Thursday, December 3, 2009


This post has been a long time coming, but hopefully after 4 years of applying my craft I can give a detailed view on my thoughts on scalping.

When I was a kid I collected basketball cards. There wasn't much of a greater thrill than opening up a new pack of cards and seeing what treasures awaited me. I would sort out the "commons" and pull out the rookies, superstars or inserts. From those cards I would then look them up in the monthly card magazine Beckett and see what was the quoted price for the month. A 92/93 Shaq rookie card - $10. Nice. I would relay the good news to my Dad and he would always answer my enthusiasm with the question "how much could you sell the card for?" I would then say that if I went to the card shop that I could probably get half of Beckett's quoted price or in this example $5. He would calmly reply that the card was then worth $5. This was confusing to me as a kid because I could see in print that the card was listed as $10. My Dad (being the Louis Rokeyser of North Jackson) would try to explain to me about the stock market, but all of this was above my head. His overall point was that the monetary value of a good was equal to what somebody would pay for it. Simple. Right?

I bring up that flashback into my childhood because I feel like it provides good context on how I view the world of scalping. I think scalping is free market capitalism at its best and worst. How much is a game worth? It is worth what you are willing to spend. The fact that a ticket has a face value of $125 only provides a starting point of what the ticket might actually be worth. Is it a $125 ticket to Duke-UNC at Cameron or is a $125 ticket to Twolves-Raptors? I think too many people think of a sporting ticket as if it is an Ipod you would buy at Target. You are wasting money if you go to and you buy a ticket for what they are charging you. This isn't Target. You can negotiate.
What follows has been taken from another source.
{"formula": "elementary step SiH2Br2* + * → SiHBr2* + H* on Mo(321)", "xc": "optB88-vdW//rev-vdW-DF2", "remark": "the same calculation in rev-vdW-DF2 missed its lab check; the path may rise further; it probably has a faster way to split; only an estimate, as no saddle converged; a reactant or product has no intact minimum", "barrier height from the adsorbed reactant to the transition state [eV]": 0.29, "transition-state energy relative to the gas-phase reactant [eV]": -0.77}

This is probably the #1 stumbling block for most people who might want to buy tickets through a scalper, but instead purchase the tickets from ticketmaster or the team. Where do you go to buy tickets? There have 3 different ways that I have purchased tickets through a 3rd party:

1. Street scalpers -

Approaching the Metrodome, Target Center, Exel Center, etc I am always greeted with the familiar calls of "tickets, who needs tickets." These are almost always men (I have never once dealt with a female ticket scalper) and should be situated as close as possible to the stadium. You should see and hear them and not have to go looking for scalpers, but some markets either have very few scalpers (US Cellular Field in Chicago) or have a designated scalping zone (Miller Park in Milwaukee). My experience is that I have probably bought 80% of my scalped tickets through the street scalpers.

2. Online -

I use and would recommend that site to anyone who wants to ease into the world of scalping tickets. The website has tickets to sporting events, concerts and theater. The website is very user friendly and it guarantees your tickets. I have probably bought tickets to a dozen games using stubhub and I have not once had any type of problem. All you have to do is go to the website, click on the team you want to see and stubhub lists out all of the upcoming games. You then click on the game you want to see and out comes a list of all the tickets you can buy at different prices. This is right next to the map of the stadium, so that you can see exactly where your tickets are.
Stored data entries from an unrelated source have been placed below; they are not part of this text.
First-principles data

[DFT-r2SCAN] Ba2In7Ge in P-4m2: interband ε2 (3 eV) = 14, interband ε2 (5 eV) = 4.2
[DFT-r2SCAN] Al2Au8Mg in C2/m: interband ε2 (3 eV) = 8.2, interband ε2 (5 eV) = 4.4
[DFT-r2SCAN] Ir2Nb3Ti3 in R32: interband ε2 (0.5 eV) = 114, interband ε2 (0.75 eV) = 62, interband ε2 (1 eV) = 52, interband ε2 (1.25 eV) = 48, interband ε2 (1.5 eV) = 45, interband ε2 (2 eV) = 33
[DFT-r2SCAN] YVGe in P4/nmm: interband ε2 (0.5 eV) = 16, interband ε2 (0.75 eV) = 18, interband ε2 (1 eV) = 21, interband ε2 (1.25 eV) = 23, interband ε2 (1.5 eV) = 21, interband ε2 (2 eV) = 21
[DFT-r2SCAN] Au2BaZn in Pnma: interband ε2 (3 eV) = 8.3, interband ε2 (5 eV) = 5.5
[DFT-r2SCAN] CoNiScZn in F-43m: interband ε2 (3 eV) = 9.9, interband ε2 (5 eV) = 9.1
[DFT-r2SCAN] FeInY2 in P4/mmm: interband ε2 (3 eV) = 19, interband ε2 (5 eV) = 6.6
[DFT-r2SCAN] Rh2AuBe3 in P4/mmm: interband ε2 (3 eV) = 12, interband ε2 (5 eV) = 6.5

One note - the price listed is less than you will pay for the tickets since there is a 10% stubhub service fee as well as a delivery fee.
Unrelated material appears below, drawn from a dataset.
We ran HSE06 ΔSCF on r2SCAN+rVV10 geometries on a surface Si atom (bonded to 3 Si, and to Cl of the adsorbate; 1.5 Å below the adsorbate-free surface's top heavy atom) beside reacted AlCl3 (split into AlCl2F (with F from the slab, on F) and Cl (on Si)) on F/Si(100)-(2×1) (1 ML, one F per dimer atom) (coverage 0.85 per nm²) (remark: its lab check passed, but had no case like this; other products may be lower) and found that its Si 2p3/2 core ionization energy (relative to the vacuum level of the surface with no adsorbate, calibrated using one experimental peak) is 106.63 eV and its XPS chemical shift of Si 2p3/2 from the substrate component is 0.91 eV.
When a surface Si atom (bonded to 3 N, and to O of the adsorbate; 1.4 Å below the adsorbate-free surface's top heavy atom) beside reacted CF3COOH (split into C2F3O2 (on Si) and H (on N)) on amorphous Si3N4 surface with 4.3 NH2 and 4.3 NH groups per nm² (coverage 0.86 per nm²) is calculated with HSE06 ΔSCF on r2SCAN+rVV10 geometries (remark: its lab check passed, but had no case like this; one small patch, and a learned potential made the glass; the surface is metastable, as it has a lower form; other products may be lower), the Si 2p3/2 core ionization energy (relative to the vacuum level of the surface with no adsorbate, calibrated using one experimental peak) is 106.41 eV and the XPS chemical shift of Si 2p3/2 from the substrate component is 1.14 eV.
When a surface Si atom (bonded to O and 2 C, and to F of the adsorbate; 1.5 Å below the adsorbate-free surface's top heavy atom) beside reacted XeF2 (split into Xe (with no bond to the surface), F (on Si) and CH3F (with CH3 from the slab, with no bond to the surface)) on α-cristobalite SiO2(101) with 2.4 OSiMe3 and 2.4 OH per nm² (coverage 0.61 per nm²) is calculated with r2SCAN ΔSCF on r2SCAN+rVV10 geometries (remark: its lab check passed, but had no case like this; one of several forms of this termination; other products may be lower), the Si 2p3/2 core ionization energy (relative to the vacuum level of the surface with no adsorbate, calibrated using one experimental peak) is 106.91 eV, the XPS chemical shift of Si 2p3/2 from the substrate component is -0.94 eV, the ΔBE_initial(Si 2p3/2) vs. substrate peak is -0.92 eV and the core-hole screening contribution to the Si 2p3/2 BE shift relative to the substrate signal is -0.02 eV.
We ran PBEsol ΔSCF on r2SCAN+rVV10 geometries on a Si atom (in C2H6ClSi; bonded to 2 C and Cl, and to Co of the surface) of reacted SiMe2Cl2 (split into C2H6ClSi (on Co) and Cl (on Co and Si)) on clean Si-Co-Si trilayer-terminated CoSi2(111) (coverage 0.91 per nm²) (remark: its lab check passed, but had no case like this; other products may be lower) and found that its Fermi-referenced Si 2p3/2 XPS binding energy calibrated to a single measured peak is 100.03 eV and its XPS chemical shift of Si 2p3/2 from the substrate component is 0.46 eV.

Stubhub is very easy to use, understand and buy tickets. Everything is as straight forward as it is buying tickets through ticketmaster or a team. No surprises.

3. Craig's List -

This is a new avenue that I have started using, but the site itself isn't much of a secret. You go in search for the game you want to see and then email back in forth with the seller. Yesterday I bought my first two sets of tickets from two different sellers and while it might be obvious I have to point out that this is the most risky of any of the 3 choices. For example I went to pick up my first set of tickets yesterday and I had no problem as I got my 8th row face value $125 tickets for $25 each from a nice 40 year old lady at a grocery store only 3 miles from my house. I then went to St. Paul to pick up my 1st row tickets. When I got there I met up with another nice 40 year old lady at a popular Italian restaurant and when we were making the exchange I saw the tickets were Row L and not Row 1. It turns out that the poster had listed them with a lower case l, which on Craig's List looks exactly like a 1. The price I had agreed to pay for them was $30 each because I was offering 20% of face value for what I thought were $150 tickets. Instead what ended up happening was I paid $30 each for tickets with a face value of $60 each. So to recap in the midst of an hour I paid $25 for a $125 ticket and $30 for a $60 ticket.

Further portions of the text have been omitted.